Following is an example of one such query:
http://server-name/b2perf1/default/userdata?client_id=
<...>&client_secret=<....>&ql=userproductid='4d543507-9839-11e5-ba08-0a75091e6d25~~5c856de9-9828-11e5-ba08-0a75091e6d25'

In the above scenario, we are querying a custom collection “userdata”.  And
under high load conditions (performance tests), this query starts returning
an empty entities array (see below), even though this entity did exist at
one time and we have no code / logic to delete entities.
{
    "action": "get",
    "application": "0f7a2396-9826-11e5-ba08-0a75091e6d25",
    "params": {
        "ql": [

"userproductid='4d543507-9839-11e5-ba08-0a75091e6d25~~5c856de9-9828-11e5-ba08-0a75091e6d25'"
        ]
    },
    "path": "/userdata",
    "uri": "http://localhost:8080/b2perf1/default/userdata",
    "entities": [],
    "timestamp": 1449322746733,
    "duration": 1053,
    "organization": "b2perf1",
    "applicationName": "default",
    "count": 0
}

This has been happening quite randomly / intermittently and we have not
been able to isolate any replication steps besides, running load /
performance tests when this problem does eventually show up.
Note, the creation of the entities is prior to the load test and we can
confirm that they existed before running the load test.

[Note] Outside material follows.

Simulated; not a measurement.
{"formula": "C25H32N2O7", "space_group": "P1", "property": "Bader charges", "method": {"name": "r²SCAN+rVV10, with Bader's analysis of the density", "program": "our DFT code", "known_error": "In our tests on over 100 crystals, our DFT code's and VASP's mean charges of an element differed by 0.01 e in the median, and by about 0.3 e at most, in perchlorates, where our DFT code's match a calculation with all the electrons."}, "notes": ["Sites are numbered by element in the order of the structure's list, and are given only where an element's atoms differ by 0.05 e or more.", "A Bader charge is not an oxidation state: in a salt it's usually smaller, and in an alloy it also counts how the atoms share the space.", "Our own script averages the atoms' charges, and gives any maximum of the density on a bond between two like atoms of a non-metal or metalloid to those atoms.", "The remaining notes are on the crystal's structure and ground state.", "In a crystal of molecules, the gap in r²SCAN+rVV10 was typically 35 to 45% narrower than by G₀W₀ in our tests."], "structure": {"cell": {"a": 5.951, "b": 9.437, "c": 10.914, "alpha": 88.23, "beta": 74.24, "gamma": 77.4}, "sites": [["C", "1a", 0, 0, 0], ["C", "1a", 0.0095, 0.0626, 0.8684], ["C", "1a", 0.0316, 0.1254, 0.1894], ["C", "1a", 0.0454, 0.2751, 0.3649], ["C", "1a", 0.104, 0.6239, 0.9582], ["C", "1a", 0.2088, 0.4708, 0.9966], ["C", "1a", 0.233, 0.4178, 0.6711], ["C", "1a", 0.2613, 0.7946, 0.5684], ["C", "1a", 0.3002, 0.4757, 0.7803], ["C", "1a", 0.3166, 0.2508, 0.3282], ["C", "1a", 0.3044, 0.7428, 0.4446], ["C", "1a", 0.4313, 0.8542, 0.6023], ["C", "1a", 0.5164, 0.7505, 0.3529], ["C", "1a", 0.5586, 0.4922, 0.7436], ["C", "1a", 0.5555, 0.6925, 0.2206], ["C", "1a", 0.6017, 0.0743, 0.9756], ["C", "1a", 0.6411, 0.8638, 0.5109], ["C", "1a", 0.6838, 0.813, 0.3864], ["C", "1a", 0.7363, 0.8224, 0.9778], ["C", "1a", 0.7521, 0.9574, 0.04], ["C", "1a", 0.7736, 0.174, 0.9156], ["C", "1a", 0.8131, 0.2445, 0.0295], ["C", "1a", 0.8342, 0.6733, 0.0175], ["C", "1a", 0.9277, 0.4337, 0.3991], ["C", "1a", 0.952, 0.176, 0.4697], ["H", "1a", 0.0415, 0.0629, 0.4464], ["H", "1a", 0.0432, 0.4169, 0.6997], ["H", "1a", 0.0831, 0.4305, 0.0744], ["H", "1a", 0.1639, 0.1109, 0.832], ["H", "1a", 0.1525, 0.9198, 0.012], ["H", "1a", 0.0987, 0.7843, 0.6396], ["H", "1a", 0.1969, 0.7027, 0.9828], ["H", "1a", 0.1727, 0.6949, 0.4187], ["H", "1a", 0.2707, 0.4863, 0.589], ["H", "1a", 0.3376, 0.3074, 0.6452], ["H", "1a", 0.3757, 0.4673, 0.0216], ["H", "1a", 0.3713, 0.2829, 0.4091], ["H", "1a", 0.3803, 0.3176, 0.2483], ["H", "1a", 0.4009, 0.1366, 0.3047], ["H", "1a", 0.4046, 0.8893, 0.6997], ["H", "1a", 0.4315, 0.1335, 0.0363], ["H", "1a", 0.4402, 0.7684, 0.1729], ["H", "1a", 0.5048, 0.5871, 0.2232], ["H", "1a", 0.5794, 0.5784, 0.6753], ["H", "1a", 0.6116, 0.5207, 0.8262], ["H", "1a", 0.6768, 0.391, 0.6992], ["H", "1a", 0.6868, 0.955, 0.1434], ["H", "1a", 0.7086, 0.2521, 0.8515], ["H", "1a", 0.7469, 0.5942, 0.9886], ["H", "1a", 0.7744, 0.9094, 0.537], ["H", "1a", 0.7332, 0.4504, 0.4217], ["H", "1a", 0.7593, 0.1875, 0.4868], ["H", "1a", 0.8489, 0.8198, 0.3159], ["H", "1a", 0.9864, 0.2074, 0.5574], ["H", "1a", 0.9738, 0.4677, 0.482], ["H", "1a", 1.0019, 0.9837, 0.7996], ["H", "1a", 0.9857, 0.5023, 0.3196], ["O", "1a", 0.1402, 0.012, 0.2207], ["O", "1a", 0.1439, 0.613, 0.8243], ["O", "1a", 0.251, 0.3829, 0.885], ["O", "1a", 0.5514, 0.9953, 0.8777], ["O", "1a", 0.7239, 0.3657, 0.0747], ["O", "1a", 0.7998, 0.6761, 0.1511], ["O", "1a", 0.9669, 0.2531, 0.2498], ["N", "1a", 0.6257, 0.8448, 0.8914], ["N", "1a", 0.9646, 0.1336, 0.0759]], "relaxed_in": "r²SCAN+rVV10", "starting_structure": "a measured one from the Crystallography Open Database"}, "values": {"mean_charges_e": {"C": 0.32, "H": 0.04, "O": -1.09, "N": -0.95}, "charges_of_unlike_sites_e": {"C1": 0.34, "C2": 0.0, "C3": 2.14, "C4": 0.43, "C5": 0.53, "C6": 0.45, "C7": -0.02, "C8": -0.05, "C9": 1.0, "C10": -0.03, "C11": -0.05, "C12": -0.04, "C13": -0.03, "C14": -0.03, "C15": 0.49, "C16": 0.43, "C17": -0.05, "C18": -0.05, "C19": 0.65, "C20": 0.0, "C21": 0.0, "C22": 1.48, "C23": 0.56, "C24": -0.01, "C25": -0.02, "H1": 0.06, "H2": 0.03, "H3": 0.09, "H4": 0.07, "H5": 0.09, "H6": 0.06, "H7": 0.02, "H8": 0.04, "H9": 0.03, "H10": 0.02, "H11": 0.05, "H12": 0.02, "H13": 0.04, "H14": 0.04, "H15": 0.07, "H16": 0.05, "H17": 0.05, "H18": 0.05, "H19": 0.05, "H20": 0.02, "H21": 0.0, "H22": 0.07, "H23": 0.08, "H24": 0.07, "H25": 0.05, "H26": 0.02, "H27": 0.01, "H28": 0.07, "H29": 0.01, "H30": 0.02, "H31": 0.05, "H32": 0.04, "O1": -1.24, "O2": -1.1, "O3": -1.11, "O4": -0.71, "O5": -1.22, "O6": -1.12, "O7": -1.14, "N1": -0.65, "N2": -1.24}, "mean_basin_volumes_Å3": {"C": 8.4, "H": 6.7, "O": 14.6, "N": 13.7}}, "ground_state": {"method": "r²SCAN+rVV10", "program": "our DFT code", "energy_above_hull_meV_per_atom": 208, "magnetic_order": "none"}, "notes_on_the_results": {"notes": ["The basins leave out 3% of the cell, where the density is under 0.001 electrons per bohr³.", "The remaining notes are on the crystal's structure and ground state.", "Its volume ends 6% smaller than in the measured structure from which it began. The calculation leaves out thermal and zero-point expansion."]}, "run_times": {"this_property": ["Our DFT code, r²SCAN+rVV10 single point with Bader charges (66 atoms, 72 k-points): 36 s on 16 vCPUs (AMD EPYC)."]}}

We have never noticed this issue for ‘non’ query calls (ie calls that do
not directly provide a field to query on)

Our suspicion is that while these records do exist in Cassandra (because we
have never deleted them), but the ElasticSearch index is ‘not’ in sync or
is not functioning properly.
How do we go about debugging this problem? Is there any particular logging
or metric that we can check for us to confirm if all the elasticsearch
index is upto date with the changes in cassandra.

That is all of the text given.